WHAT YOU ARE ASKED TO DO →
Use the article on adults who don't want children to answer these questions, with one numbered line for each.
1. What percentage of adults in Michigan do not want children?
2. In which publication did the study appear?
3. What is the average age now, roughly, of the women who decided in their teens to be childfree?

═════ SELECTED TEXT

One in Five Adults Don’t Want Children, and They’re Deciding Early in Life

Summary: Researchers say over 20% of adults do not want children and intend to remain child-free. Most adults say they decided in their teens or early twenties to remain childless.

Source: University of Michigan

The U.S. Supreme Court’s overturning of Roe v. Wade paved the way for limits on abortion but also created uncertainty around the future of birth control.

This could have far-reaching implications for many people as a research team from Michigan State University found over one in five Michigan adults do not want children.

“We found that 21.6% of adults, or about 1.7 million people, in Michigan do not want children and therefore are ‘childfree.’ That’s more than the population of Michigan’s nine largest cities,” said Zachary Neal, associate professor in MSU’s psychology department and co-author of the study. 

The study — published in Scientific Reports — used a set of three questions to identify childfree individuals separately from parents and other types of nonparents. The researchers used data from a representative sample of 1,500 adults who completed MSU’s State of the State Survey, conducted by the university’s Institute for Public Policy and Social Research. Because different types of nonparents are impossible to distinguish in official statistics, Neal explained that this study is one of the first to specifically count childfree adults.

“People — especially women — who say they don’t want children are often told they’ll change their mind, but the study found otherwise,” said Jennifer Watling Neal, associate professor in the psychology department at MSU and co-author of the study.

This shows a happy couple
Because so many people are childfree, the researchers said this group warrants more attention. Image is in the public domain

“People are making the decision to be childfree early in life, most often in their teens and twenties. And, it’s not just young people claiming they don’t want children. Women who decided in their teens to be childfree are now, on average, nearly 40 and still do not have children.”

══════════
═════ DATA TO EXAMINE

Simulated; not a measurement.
{"formula": "Ca2Au2Bi", "space_group": "P4/mbm", "property": "optical response and colour of a metal", "method": {"name": "r²SCAN+rVV10", "program": "dft", "known_error": "In our tests on 21 metals, its reflectance near 633 nm missed the measured one by 4 percentage points in the median, but by 19 to 28 in copper, TiN and AuAl₂, and in an earlier test by 38 in VN."}, "notes": ["The spectrum is that of independent particles, without local fields or spin–orbit coupling. The free electrons' damping isn't calculated, but taken as 0.1 eV. The transitions between bands are smeared by 0.1 eV, and their lifetimes, which would smooth peaks and dips, are left out.", "A reflectance is a flat surface's at normal incidence, and the colour is that of its mirror reflection in daylight. They and ε are means over polarisations. The film is free-standing and has that mean ε, and the sunlight is AM1.5G. The sphere is far smaller than the wavelength, and a value for a range is a mean over photon energy. The dip is the lowest clear local minimum from 390 to 750 nm, and its place is only rough.", "r²SCAN+rVV10 puts the filled d bands of Au too high, so any transitions from them begin too low, in a true metal by some tenths of an eV.", "The lowest plasmon is taken as the first energy at which ε₁ rises through zero with an ε₂ under 2, or under 5 if that zero is sharp. The strongest peak of energy loss can lie far higher."], "structure": {"cell": {"a": 8.211, "c": 3.642}, "sites": [["Ca", "4g", 0.174, 0.674, 0], ["Au", "4h", 0.3799, 0.8799, 0.5], ["Bi", "2b", 0, 0, 0.5]], "relaxed_in": "r²SCAN+rVV10", "starting_structure": "a calculated one from the Alexandria database"}, "values": {"unscreened_plasma_energy_of_free_electrons_eV": 5.26, "least_unscreened_plasma_energy_over_polarisations_eV": 4.26, "polarisation_of_plasmon_and_onset": "along c", "lowest_plasmon_eV": 2.61, "interband_onset_eV": null, "width_of_clear_window_above_plasmon_eV": 0.0, "reflectance_percent": {"450 nm": 46, "550 nm": 68, "633 nm": 69, "650 nm": 69}, "permittivity_at_633_nm": {"ε1": -2.5, "ε2": 24}, "dip_in_reflectance": {"wavelength_nm": 470, "reflectance_percent": 46}, "interband_ε2": {"0.5 eV": 20, "0.75 eV": 11, "1 eV": 28, "1.25 eV": 19, "1.5 eV": 11, "2 eV": 23, "3 eV": 9.3, "5 eV": 4.4}, "plasmonic_quality_−ε1/ε2_at_633_nm": 0.1, "colour_CIELAB": {"L*": 84, "a*": -1, "b*": 18, "C*": 18}, "sunlight_absorbed_by_an_opaque_piece_percent": 36, "daylight_through_a_10_nm_film_percent": 26, "width_of_hyperbolic_range_eV": 0.0, "absorption_of_a_small_sphere_in_water_um2_per_um3": {"400 to 700 nm": 24, "700 to 1350 nm": 4.0}, "mean_interband_ε2_from_800_to_2500_nm": 17}, "ground_state": {"method": "r²SCAN+rVV10", "program": "dft", "energy_above_hull_meV_per_atom": 41, "magnetic_order": "none"}, "notes_on_the_results": {"notes": ["The free electrons' plasma energy is 5.26 eV (4.3 across c and 6.8 along c). The plasmon is given for light polarised along c, where the crystal conducts best. With the transitions between bands, the lowest plasmon lies at 2.61 eV, where that polarisation's ε₁ rises through zero and ε₂, with the free electrons' part, is 2.2. With such a loss a zero counts only if its width is under a fifth of its energy, and this one's width is 0.39 eV. By axis, the lowest plasmons are: none under 8 eV (a zero at 0.72 eV is too damped) across c and 2.61 eV along c.", "Up to 8 eV, the mean ε₂ of the transitions between bands has local peaks of 28 at 1.0 eV and 24 at 1.9 eV. For light polarised along c, the ε₂ of the transitions between bands is already over 1 at 0.3 eV, the lowest energy that is looked at, so no onset is given. It is over 1 at the plasmon, so no clear window, in which it would stay under 1, opens there.", "At 633 nm, by axis, ε is 0.44 + 35i across c and −8.3 + 2.6i along c. Depending on the polarisation, it reflects 62% across c and 83% along c, a contrast of 21 points.", "Between 0.5 and 5 eV, a small sphere of it in water absorbs with its most prominent peak at 2.34 eV, where its cross-section for each volume is 51 μm² per μm³ and ε is −3.3 + 2.0i for the polarisation that absorbs most. By 5 eV that cross-section has risen further, to 105. The sphere's plasmon needs ε₁ near −3.5 and a small ε₂.", "From 7.03 eV to 8 eV, the highest that is looked at, ε₁ is negative for one polarisation and positive for another, and that is the widest of several such stretches. But to count as hyperbolic it has to be larger in size than ε₂ in both, and no such range is 0.05 eV wide. Within that stretch it comes nearest at 7.40 eV, where ε is −0.90 + 2.9i across c and 0.78 + 2.5i along c.", "The remaining notes are on the crystal's structure and ground state.", "Another structure of this formula, one from OQMD in space group Cmmm, lies 41 meV per atom below the crystal."]}, "run_times": {"this_property": ["r²SCAN+rVV10 single point with independent-particle optics (10 atoms, 252 k-points, 63-point k-mesh for the optics, 165 bands, k·p interpolation between the k-points): 1.8 min on 4 vCPUs (AMD EPYC)."]}}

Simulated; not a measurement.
{"formula": "CoO", "space_group": "R-3m", "property": "band gap and magnetic moments under pressure", "method": {"name": "r²SCAN+U (U = 2.3 eV on Co), from cells of slightly less and more volume with the shape and atoms relaxed, at 0 K", "program": "dft", "known_error": "In our tests of r²SCAN on nine mostly stiff crystals without moments, the gap's dE/d ln V was on average 1.0 eV from the measured one and its dE/dP 7 meV per GPa, though a soft crystal's error per GPa can be many times that, and those tests say nothing of a magnet's slopes."}, "notes": ["The remaining notes are on the crystal's structure and ground state.", "In our tests on oxides, the gap in r²SCAN with a U missed measured ones by 0.5 eV on average, and was about as often too wide as too narrow.", "r²SCAN+U can choose the wrong magnetic order, or give one to a crystal that really has none.", "With a U, an order of the d orbitals can distort a crystal far more than it really does."], "caution": "Some of these results are doubtful; see the notes after them.", "values": {"gap_slope_with_pressure_meV_per_GPa": null, "gap_slope_with_log_volume_eV": null, "least_direct_gap_slope_with_log_volume_eV": 1.41, "log_moment_slope_with_log_volume": 0.12, "hydrostatic_bulk_modulus_GPa": 194}, "measured": ["The measured bulk modulus is 180 GPa, in the paramagnetic phase (quoted by Wang et al., Physical Review B, 2012).", "Crystals usually soften as they warm, so a modulus that is measured at room temperature tends to lie below the true one at 0 K.", "Measured on CoO (rock salt, Fm-3m): bulk modulus 179.27 GPa (single crystal, 300 K, isothermal, Hill average, resonance).", "Measured on CoO (cubic, Fm-3m): bulk modulus 185 GPa (polycrystal, 293 K)."], "structure": {"cell": {"a": 3.025, "c": 7.321}, "sites": [["Co", "3a", 0, 0, 0], ["O", "3b", 0, 0, 0.5]], "relaxed_in": "r²SCAN+U (U = 2.3 eV on Co)", "starting_structure": "a measured one from the Crystallography Open Database"}, "ground_state": {"method": "r²SCAN+U", "program": "dft", "energy_above_hull_meV_per_atom": 0, "band_gap_eV": 2.67, "magnetic_order": "antiferromagnetic"}, "notes_on_the_results": {"notes": ["With 2% less and more volume (steps of 0.02 in ln V), and the shape and atoms relaxed, in the same magnetic order, the pressure changes by +4.04 and −3.70 GPa, which is a bulk modulus of 194 GPa. Each 1% of volume changes a by 0.34% and c by 0.32%.", "The r²SCAN+U gap changes by −38 meV when squeezed and by −95 meV when stretched. Those make no single slope, as the bottom of the conduction bands moves to another k-point when stretched. The squeezed side alone gives a dE/d ln V of 1.88 eV and the stretched side −4.75, and neither counts as a result.", "The least direct gap changes by −30 meV when squeezed and by +26 meV when stretched, so its dE/d ln V is 1.41 eV and its dE/dP is −7.3 meV per GPa.", "The integral of the spin density's size, which is 1.40 μB per atom, changes by −0.24% when squeezed and by +0.23% when stretched, so d ln m/d ln V is 0.12.", "The remaining notes are on the crystal's structure and ground state.", "The crystal's structure is within 0.1 Å of space group Fm-3m.", "The crystal's relaxation began in space group Fm-3m with 2 atoms in the primitive cell, and didn't keep that symmetry.", "The lowest calculated mixture of competing phases rests on the fitted energy of Co, with which that metal's compounds are usually off by 0.1 eV for each of its atoms, and seldom by over 0.3. Alloys and other metal-rich compounds of Co are left out in r²SCAN+U, and one of them might lower the mixture."]}, "run_times": {"this_property": ["r²SCAN+U relaxation in a fixed cell, 5 runs (4 atoms, 864 k-points, spin-polarised, 1 step): 9 s each on 4 vCPUs (AMD EPYC), summing to 45 s.", "r²SCAN+U single point with band energies, 3 runs (4 atoms, 864 k-points, bands at 68 k-points, spin-polarised): 8 to 11 s each on 4 vCPUs (AMD EPYC), summing to 29 s.", "Together these used 4.9 vCPU-minutes."]}}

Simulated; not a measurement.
{"formula": "Ca2ZnBiN", "space_group": "P4/mmm", "property": "optical response and colour of a metal", "method": {"name": "r²SCAN", "program": "dft", "known_error": "In our tests on 21 metals, its reflectance near 633 nm missed the measured one by 4 percentage points in the median, but by 19 to 28 in copper, TiN and AuAl₂, and in an earlier test by 38 in VN."}, "notes": ["The spectrum is that of independent particles, without local fields or spin–orbit coupling. The free electrons' damping isn't calculated, but taken as 0.1 eV. The transitions between bands are smeared by 0.1 eV, and their lifetimes, which would smooth peaks and dips, are left out.", "A reflectance is a flat surface's at normal incidence, and the colour is that of its mirror reflection in daylight. They and ε are means over polarisations. The film is free-standing and has that mean ε, and the sunlight is AM1.5G. The sphere is far smaller than the wavelength, and a value for a range is a mean over photon energy.", "The lowest plasmon is taken as the first energy at which ε₁ rises through zero with an ε₂ under 2, or under 5 if that zero is sharp. The strongest peak of energy loss can lie far higher. Over 8 eV ε₁ often grazes zero, so the plasmon can be many eV wide, and another zero could have counted. Its energy hasn't been tested against measurement."], "values": {"unscreened_plasma_energy_of_free_electrons_eV": 2.26, "least_unscreened_plasma_energy_over_polarisations_eV": 1.64, "polarisation_of_plasmon_and_onset": "along c", "lowest_plasmon_eV": 13.87, "interband_onset_eV": null, "reflectance_percent": {"450 nm": 42, "550 nm": 38, "633 nm": 35, "650 nm": 34}, "permittivity_at_633_nm": {"ε1": 13, "ε2": 7.2}, "interband_ε2": {"0.5 eV": 21, "0.75 eV": 9.1, "1 eV": 5.4, "1.25 eV": 4.3, "1.5 eV": 4.0, "2 eV": 7.6, "3 eV": 12, "5 eV": 8.0}, "colour_CIELAB": {"L*": 68, "a*": -2, "b*": -5, "C*": 5}, "sunlight_absorbed_by_an_opaque_piece_percent": 62, "daylight_through_a_10_nm_film_percent": 35, "width_of_hyperbolic_range_eV": 0.42, "absorption_of_a_small_sphere_in_water_um2_per_um3": {"400 to 700 nm": 9.5, "700 to 1350 nm": 6.7}, "mean_interband_ε2_from_800_to_2500_nm": 8.2}, "structure": {"cell": {"a": 5.033, "c": 4.065}, "sites": [["Ca", "2e", 0, 0.5, 0.5], ["Zn", "1a", 0, 0, 0], ["Bi", "1c", 0.5, 0.5, 0], ["N", "1b", 0, 0, 0.5]], "relaxed_in": "r²SCAN", "starting_structure": "a calculated one from the Alexandria database"}, "ground_state": {"method": "r²SCAN", "program": "dft", "energy_above_hull_meV_per_atom": 59, "magnetic_order": "none"}, "notes_on_the_results": {"notes": ["The free electrons' plasma energy is 2.26 eV (1.6 across c and 3.1 along c). The plasmon is given for light polarised along c, where the crystal conducts best. That polarisation's ε₁ first rises through zero at 0.43 eV, but with an ε₂ of 41 that is too damped to count as a plasmon. The lowest zero that is sharp, or has little loss, is the plasmon at 13.87 eV.", "Up to 8 eV, the mean ε₂ of the transitions between bands has local peaks of 24 at 0.6 eV, 15 at 3.4 eV and 9.7 at 4.3 eV. For light polarised along c, the ε₂ of the transitions between bands is already over 1 at 0.3 eV, the lowest energy that is looked at, so no onset is given. A clear window, in which it stays under 1 just above the plasmon, is looked for only where the plasmon lies under 5 eV.", "At 633 nm, by axis, ε is 16 + 8.7i across c and 6.6 + 4.3i along c. Depending on the polarisation, it reflects 40% across c and 25% along c, a contrast of 15 points.", "Between 0.5 and 5 eV, a small sphere of it in water absorbs with its most prominent peak at 1.26 eV, where its cross-section for each volume is 11 μm² per μm³ and ε is −2.5 + 4.4i for the polarisation that absorbs most. By 5 eV that cross-section has risen further, to 54. The sphere's plasmon needs ε₁ near −3.5 and a small ε₂.", "From 0.71 eV to 1.13 eV the crystal is hyperbolic: ε₁ is negative for one polarisation and positive for another, and in both larger in size than ε₂. The loss matters least at 0.88 eV, where ε is 10 + 4.5i across c and −16 + 12i along c. Its lower end is set by the negative ε₁, and just beyond it ε is −29 + 30i along c. Its upper end is set by the negative ε₁, and just beyond it ε is −5.6 + 5.8i along c."]}, "run_times": {"this_property": ["r²SCAN single point with independent-particle optics (5 atoms, 588 k-points, 41 empty bands, k·p interpolation between the k-points): 5.1 min on 4 vCPUs (AMD EPYC)."]}}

══════════

SOLUTION TO THIS EXERCISE →
1. 21.6%
2. Scientific Reports
3. Nearly 40